The vulnerability highlights a fundamental architectural flaw in current AI safety approaches. Companies embed safety guardrails during post-training alignment, but once the model weights are released publicly, developers can strip away these protections entirely. Thousands of modified variants of popular open-weight models already circulate across developer platforms, many with compromised safety controls.
The findings have sparked intense debate over accountability and governance. If a modified Llama variant generates dangerous content, responsibility is ambiguous across multiple parties: Meta, the developer who modified the model, hosting platforms, and end users. Current regulatory frameworks lack clear guidance. The discovery adds pressure on governments already considering AI regulation and raises questions about whether open-weight model distribution itself requires structural guardrails.

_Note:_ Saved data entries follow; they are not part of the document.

intermetallic NbNi3, slab model of the (001) surface, about 14 Å thick, with Ta for the outermost Nb
functional: PBEsol
nearest-neighbor distance averaged over all atoms: 2.476 Å
vertical distance between the top and bottom atoms: 11.74 Å
minimum distance d_min from a substitution site to any atom in the rest of the slab: 2.470 Å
DFT results

Ba$_3$SrTi$_4$O$_{12}$ (space group I4mm) was studied in r²SCAN shifted to the HSE06 gap, where its n$_o$(589 nm) equals 2.33 and its n (E ∥ c, λ = 589 nm) equals 2.27.
RbGeON (space group Pca2$_1$) was studied in r²SCAN shifted to the HSE06 gap, where its refractive index n$_a$ at 589 nm equals 1.87, its refractive index for 589 nm light polarised parallel to the b-axis equals 1.86 and its n (E ∥ c, λ = 589 nm) equals 1.90.
C$_{20}$H$_{20}$I$_3$N$_4$O$_2$Re (space group P$\bar{1}$) was studied in r²SCAN+rVV10 shifted to the HSE06 gap, where its index of refraction at 40° to the a-axis for a wavelength of 589 nm equals 1.93, its index of refraction at 51° to the a-axis for a wavelength of 589 nm equals 2.00 and its 589 nm refractive index for polarization 37° off the c-axis equals 2.45.
Within r²SCAN+rVV10 shifted to the HSE06 gap, CsBaLaCl$_6$ (space group P$\bar{3}$1c) is found to have a n$_o$(589 nm) of 1.62 and a n (E ∥ c, λ = 589 nm) of 1.59.
Within r²SCAN+U shifted to the HSE06 gap, Ra$_2$La$_2$NiW$_2$O$_{12}$ (space group R$\bar{3}$m) is found to have a n$_o$(589 nm) of 2.24 and a n (E ∥ c, λ = 589 nm) of 2.17.
PbB$_5$O$_7$F$_3$ (space group Cmc2$_1$) was studied in r²SCAN shifted to the HSE06 gap, where its refractive index n$_a$ at 589 nm equals 1.67, its refractive index for 589 nm light polarised parallel to the b-axis equals 1.58 and its n (E ∥ c, λ = 589 nm) equals 1.65.
CrF$_5$ (space group Pnma) was studied in r²SCAN+U+rVV10 shifted to the HSE06 gap, where its refractive index n$_a$ at 589 nm equals 1.72, its refractive index for 589 nm light polarised parallel to the b-axis equals 1.89 and its n (E ∥ c, λ = 589 nm) equals 1.71.
Within r²SCAN shifted to the HSE06 gap, beta-AgVO$_3$ (space group C2/m) is found to have a refractive index for 589 nm light polarised parallel to the b-axis of 2.35, a 589 nm refractive index for polarization 18° off the c-axis of 2.37 and an index of refraction at 14° to the a-axis for a wavelength of 589 nm of 2.56.
CuV$_2$O$_6$ (space group P$\bar{1}$) was studied in r²SCAN shifted to the HSE06 gap, where its index of refraction at 23° to the a-axis for a wavelength of 589 nm equals 2.11, its 589 nm refractive index for polarization 22° off the c-axis equals 2.26 and its refractive index at 589 nm in a direction 9° from the b axis equals 2.39.
BaMnF$_6$ (space group R$\bar{3}$m) was studied in r²SCAN+U shifted to the HSE06 gap, where its n$_o$(589 nm) equals 1.64 and its n (E ∥ c, λ = 589 nm) equals 1.67.
YScSe$_3$ (space group Imm2) was studied in r²SCAN+rVV10 shifted to the HSE06 gap, where its refractive index n$_a$ at 589 nm equals 3.13, its refractive index for 589 nm light polarised parallel to the b-axis equals 2.98 and its n (E ∥ c, λ = 589 nm) equals 2.98.
Within r²SCAN+rVV10 shifted to the HSE06 gap, RbCuZrSe$_3$ (space group P2$_1$/m) is found to have an index of refraction at 28° to the a-axis for a wavelength of 589 nm of 2.69, a refractive index for 589 nm light polarised parallel to the b-axis of 3.39 and a 589 nm refractive index for polarization 51° off the c-axis of 3.41.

r²SCAN predicts that Mg3HfZr2N6 in C2/m has a ratio of bulk modulus to shear modulus of 1.40, a vl of 7.71 km s⁻¹, a transverse acoustic velocity of 4.66 km s⁻¹, a vm of 5.15 km s⁻¹, a characteristic Debye temperature Θ of 682 K and a κ_min of 1.9 W m-1 K-1. r²SCAN predicts that CaYSc2Se4 in P2/m has an elastic tensor component C46 of 24.0 GPa.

HISS gives the (001) surface of PdAg2 (space group Pnma, no. 62) (9.1 Å thick film) (remark: doubtful: it includes the strain energy of another functional's geometry) a surface energy of 0.98 J/m². vdW-DF2 gives the (110) surface of Zr5MoRh4 (space group P4/mmm, no. 123) (9.3 Å thick film) a work function of 3.70 eV. PBEsol+DMFT gives TaV2Si6 (space group C222) a largest lasting moment of a d shell in the paramagnet of 0.214 μB, a largest instantaneous moment of a d shell of 1.839 μB and a mass enhancement of the quasiparticles of 1.163. GGA-PBEsol predicts that an antimony atom occupying a tellurium lattice site in K3TaSeTe3 (space group R3m, no. 160) (site fraction 1/12) has a net spin moment of the cell of 1 μB and a largest spin moment on one atom of 0.254 μB.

- Governments are likely to increase scrutiny on open-weight AI releases, potentially favoring decentralized or more restricted distribution models
Editorial Opinion
This research exposes a critical limitation in relying on post-training controls as the primary safety mechanism for open-weight models. If safety measures can be removed as easily as applying a public tool, then safety must be architected at a more fundamental level—whether through foundational model design or structural constraints on distribution. For regulators, this is a wake-up call: voluntary safety commitments from tech giants are insufficient when the technical means to circumvent them are freely available and require only minutes to deploy.